1.1 Connected Learning Defined
“Connected learning is realized when a young person is able to pursue a personal interest or passion with the support of friends and caring adults, and is in turn able to link this learning and interest to academic achievement, career success or civic engagement.”
– Mimi Ito et al.1
Connected learning is an educational framework—an approach to creating learning experiences. Connected learning is driven by learners’ interests, supported by their relationships, and oriented towards academic, economic, or civic opportunity.
Connected Learning: The Power of Making Learning Relevant
At the heart of connected learning is an “equity agenda” to help close the cultural and economic gaps that non-dominant youth face. By connecting teens’ interests and relationships with real-life opportunities, connected learning helps prepare youth for life after high school with 21st century skills and the “new” literacies—digital literacy, media literacy, and others.
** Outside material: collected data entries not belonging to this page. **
Q: What does GGA-PBE give for Ga<sub>4</sub>AsPSb<sub>2</sub> (space group P-4m2)?
A: The a-axis length is 4.189 Å, the unit cell dimension c is 23.70 Å, the calculated density is 5.016 g/cc, the mean NN distance is 2.531 Å, the smallest first-neighbour distance of phosphorus is 2.465 Å and the maximum first-shell P–neighbour separation r<sub>max</sub> is 2.465 Å.

Task: estimate the GGA-PBEsol result for Zn<sub>2</sub>SnGeO<sub>6</sub> (space group R3).
Answer: a-axis length 5.154 Å, unit cell dimension c 13.57 Å, calculated density 6.670 g/cc, mean NN distance 1.945 Å, smallest first-neighbour distance of tin 2.034 Å and maximum first-shell Sn–neighbour separation r<sub>max</sub> 2.116 Å

Task: estimate the r²SCAN result for Ba2YCu3O8 (space group P4/mmm) (+2% biaxial strain in the (001) plane).
Answer: a-axis length 3.964 Å, unit cell dimension c 11.28 Å, calculated density 6.394 g/cc, mean NN distance 2.122 Å, smallest first-neighbour distance of barium 2.756 Å and maximum first-shell Ba–neighbour separation r<sub>max</sub> 2.803 Å

Task: estimate the GGA-PBEsol result for Mg<sub>2</sub>GeSiN<sub>4</sub> (space group Pc) (external pressure of 10 GPa).
Answer: a-axis length 4.983 Å, unit cell dimension b 5.285 Å, unit cell dimension c 8.141 Å, calculated density 4.014 g/cc, mean NN distance 1.816 Å and smallest first-neighbour distance of magnesium 2.015 Å

Q: What does GGA-PBE give for L10 PtZn (+1% (001) biaxial strain)?
A: The a-axis length is 2.906 Å, the unit cell dimension c is 3.478 Å, the calculated density is 14.73 g/cc, the mean NN distance is 2.692 Å, the smallest first-neighbour distance of platinum is 2.692 Å and the maximum first-shell Pt–neighbour separation r<sub>max</sub> is 2.906 Å.
Experiment gives unstrained PtZn (P4/mmm) a = 2.864, c = 3.51 Å (diffraction).

Task: estimate the PBE+D3(BJ) result for ordered WS<sub>1.5</sub>Te<sub>0.5</sub> (space group Imm2) (+0.5% strain applied along the [100] axis).
Answer: a-axis length 3.251 Å, unit cell dimension b 25.81 Å, unit cell dimension c 5.554 Å, calculated density 8.431 g/cc, mean NN distance 2.457 Å and smallest first-neighbour distance of tellurium 2.704 Å

Q: What does GGA-PBEsol give for Ni<sub>3</sub>Sn<sub>4</sub> (space group C2/m) (-0.5% (001) biaxial strain)?
A: The a-axis length is 12.06 Å, the unit cell dimension b is 4.014 Å, the unit cell dimension c is 5.209 Å, the calculated density is 8.888 g/cc, the mean NN distance is 2.565 Å and the smallest first-neighbour distance of nickel is 2.510 Å.
In the lab, Ni3Sn4 (C2/m) shows a = 12.214, b = 4.06, c = 5.219 Å (diffraction, on the paper's own axes). In the lab, unstrained Ni3Sn4 (C2/m) shows a density of 8.65 g/cm³ (298 K).

Task: estimate the GGA-PBEsol result for PtSTe (space group Cm).
Answer: a-axis length 10.41 Å, unit cell dimension b 7.583 Å, unit cell dimension c 8.343 Å, calculated density 9.091 g/cc, mean NN distance 2.488 Å and β (conventional cell) 128.1 deg

Q: What does GGA-PBEsol give for In3AlSb4 (space group Pmm2) (+1.5% biaxial strain in the (100) plane)?
A: The a-axis length is 4.491 Å, the unit cell dimension b is 9.205 Å, the unit cell dimension c is 6.481 Å, the calculated density is 5.321 g/cc, the mean NN distance is 2.755 Å and the smallest first-neighbour distance of indium is 2.811 Å.

Task: estimate the GGA-PBEsol result for RbC<sub>8</sub> (space group P6/mmm) (+1% (0001) biaxial strain).
Answer: a-axis length 5.008 Å, unit cell dimension c 5.515 Å, calculated density 2.517 g/cc, mean NN distance 1.630 Å, smallest first-neighbour distance of rubidium 3.114 Å and maximum first-shell Rb–neighbour separation r<sub>max</sub> 3.114 Å

Q: What does GGA-PBEsol give for HgGaSn<sub>2</sub>O<sub>6</sub> (space group R3) (+3% (0001) biaxial strain)?
A: The a-axis length is 5.683 Å, the unit cell dimension c is 13.69 Å, the calculated density is 7.855 g/cc, the mean NN distance is 2.106 Å, the smallest first-neighbour distance of oxygen is 2.015 Å and the maximum first-shell O–neighbour separation r<sub>max</sub> is 2.285 Å.

Task: estimate the GGA-PBEsol result for Mn2AuAl (space group Pmmm) (-0.75% biaxial strain in the (001) plane).
Answer: a-axis length 2.781 Å, unit cell dimension b 3.676 Å, unit cell dimension c 5.453 Å, calculated density 9.946 g/cc, mean NN distance 2.634 Å and smallest first-neighbour distance of gold 2.713 Å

What does connected learning connect?
Teens’ learning occurs primarily in three different contexts, or spheres: their relationships, their unique personal interests, and their academic, work, or community settings.1 When the spheres are connected, teens’ quality of learning and engagement with learning increases.
- Relationships: Teens learning with and from other teens as well as adults
- Interests: Aligned with teens’ goals and motivations
- Opportunity: Directed towards academic, civic, or economic achievement
Learning that engages all of these spheres is no longer learning teens have to do; it’s learning teens want to do because it is aligned with their goals and benefits these important areas of their lives.
History of Connected Learning
In the first decade of the 21st century, many organizations, projects, and researchers contributed to the movement towards more social, participatory, and interest-driven learning that led to connected learning — the MacArthur Foundation, the Digital Youth Network, the DML Research Hub, Howard Gardner, Henry Jenkins, Katie Salen, Bill Penuel, Nichole Pinkard, Joseph Kahne, and more. The framework itself was developed in the early 2010s by Mimi Ito and her colleagues after extensively researching and working with teens. Connected learning is now at the center of a vibrant community of researchers and practitioners centered around the Connected Learning Alliance. For more about the history of connected learning, see Connected Libraries: Surveying the Current Landscape and Charting the Path to the Future.
1: Connected Learning: An Agenda for Research and Design, by Mizuko Ito, Kris Gutiérrez, Sonia Livingstone, Bill Penuel, Jean Rhodes, Katie Salen, Juliet Schor, Julian Sefton-Green, and S. Craig Watkins.